Monday, November 5, 2012

Aqumin Volatility Newsletter 11/05/2012 - $F, $GM

Will the market get the lead out?

Usually on Fridays when the closing sentiment feels awful (or great) I like to take a simple snapshot of the week’s activity to get a good sense of how the market did. By the close I felt things were starting to get unhinged for no real reason. Granted, the US election and the Greek election (austerity budget or not) is setting us up for another binomial event in what has become the monthly roll of the dice on big political votes. Those events have set up some nice opportunities as the volatility subsides after the news.

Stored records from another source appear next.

Relaxed structures: UFe2Ge2

In UFe2Ge2, every Fe atom was replaced by Co, Ni or Pd. Each began in the structure of UFe2Ge2, and the atoms and the lattice relaxed within its symmetry.

UFe2Ge2 (I4/mmm), spin-polarized, unstable to distortion according to a learned potential, relaxed in rVV10 (our DFT code):
{"group": "I4/mmm", "cell": {"a": 4.087, "c": 9.661}, "sites": [["Fe", "4d", 0, 0.5, 0.25], ["Ge", "4e", 0, 0, 0.3692], ["U", "2a", 0, 0, 0]]}

UFe2Ge2 (I4/mmm), spin-polarized, unstable to distortion according to a learned potential, relaxed in BEEF-vdW (VASP):
{"group": "I4/mmm", "cell": {"a": 4.079, "c": 9.636}, "sites": [["Fe", "4d", 0, 0.5, 0.25], ["Ge", "4e", 0, 0, 0.3691], ["U", "2a", 0, 0, 0]]}

UCo2Ge2 (I4/mmm), spin-polarized, relaxed in PBEsol (our DFT code):
{"group": "I4/mmm", "cell": {"a": 3.966, "c": 9.614}, "sites": [["Co", "4d", 0, 0.5, 0.25], ["Ge", "4e", 0, 0, 0.3719], ["U", "2a", 0, 0, 0]]}

UCo2Ge2 (I4/mmm), spin-polarized, relaxed in rVV10 (our DFT code):
{"group": "I4/mmm", "cell": {"a": 4.107, "c": 9.63}, "sites": [["Co", "4d", 0, 0.5, 0.25], ["Ge", "4e", 0, 0, 0.3696], ["U", "2a", 0, 0, 0]]}

UCo2Ge2 (I4/mmm), spin-polarized, relaxed in r2SCAN (our DFT code) (doubtful):
{"group": "I4/mmm", "cell": {"a": 4.02, "c": 9.914}, "sites": [["Co", "4d", 0, 0.5, 0.25], ["Ge", "4e", 0, 0, 0.3677], ["U", "2a", 0, 0, 0]]}

UCo2Ge2 (I4/mmm), spin-polarized, relaxed in HSE06 (our DFT code) (doubtful):
{"group": "I4/mmm", "cell": {"a": 4.122, "c": 9.406}, "sites": [["Co", "4d", 0, 0.5, 0.25], ["Ge", "4e", 0, 0, 0.3659], ["U", "2a", 0, 0, 0]]}

UNi2Ge2 (I4/mmm), spin-polarized, not the ground state, relaxed in PBEsol (our DFT code):
{"group": "I4/mmm", "cell": {"a": 3.996, "c": 9.634}, "sites": [["Ge", "4e", 0, 0, 0.3738], ["Ni", "4d", 0, 0.5, 0.25], ["U", "2a", 0, 0, 0]]}

UNi2Ge2 (I4/mmm), spin-polarized, not the ground state, relaxed in r2SCAN (our DFT code) (doubtful):
{"group": "I4/mmm", "cell": {"a": 4.004, "c": 10.112}, "sites": [["Ge", "4e", 0, 0, 0.3725], ["Ni", "4d", 0, 0.5, 0.25], ["U", "2a", 0, 0, 0]]}

UNi2Ge2 (I4/mmm), spin-polarized, not the ground state, relaxed in HSE06 (our DFT code):
{"group": "I4/mmm", "cell": {"a": 4.113, "c": 9.429}, "sites": [["Ge", "4e", 0, 0, 0.3682], ["Ni", "4d", 0, 0.5, 0.25], ["U", "2a", 0, 0, 0]]}

UPd2Ge2 (I4/mmm), spin-polarized, not the ground state, relaxed in rVV10 (our DFT code):
{"group": "I4/mmm", "cell": {"a": 4.215, "c": 10.684}, "sites": [["Ge", "4e", 0, 0, 0.3851], ["Pd", "4d", 0, 0.5, 0.25], ["U", "2a", 0, 0, 0]]}

UPd2Ge2 (I4/mmm), spin-polarized, not the ground state, relaxed in BEEF-vdW (VASP):
{"group": "I4/mmm", "cell": {"a": 4.209, "c": 10.664}, "sites": [["Ge", "4e", 0, 0, 0.3852], ["Pd", "4d", 0, 0.5, 0.25], ["U", "2a", 0, 0, 0]]}

UPd2Ge2 (I4/mmm), spin-polarized, not the ground state, relaxed in HSE06 (our DFT code) (doubtful):
{"group": "I4/mmm", "cell": {"a": 4.247, "c": 10.363}, "sites": [["Ge", "4e", 0, 0, 0.3809], ["Pd", "4d", 0, 0.5, 0.25], ["U", "2a", 0, 0, 0]]}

I set up the AlphaVision™ for Bloomberg landscape below and I am looking at 1 Week Return for all optionable stocks listed on the CBOE. Note a good chunk of the market did ok last week. Things felt so bad because the $700 Ipad Mini rally did not materialize as fast as everyone wanted. Overall the US economic news was very positive but the specter of the unknown seeped into the cracks. Look at two of better percentage gainers, GM and F last week.

11-5-2012 9-47-47 AM

Normally I would look at the car companies and say no way, but things are getting better there. Actually as I picked through the landscape most of the stocks that have been decimated by the 2008 Financial Crisis did pretty well last week. The type of trade I like for a low volatility stock like a GM or F is the risk reversal (long out of the money call and short out of the money put) for a credit. The difference is start on the short put side first, since I feel the volatility will come in and leg into the long call side if the market catches a bid. No sense rushing into things until the election, and if the rally ensues, the short put should work fine. Ohio might end up making the big difference in the election but these two companies should keep their trajectories moving forward no matter who wins.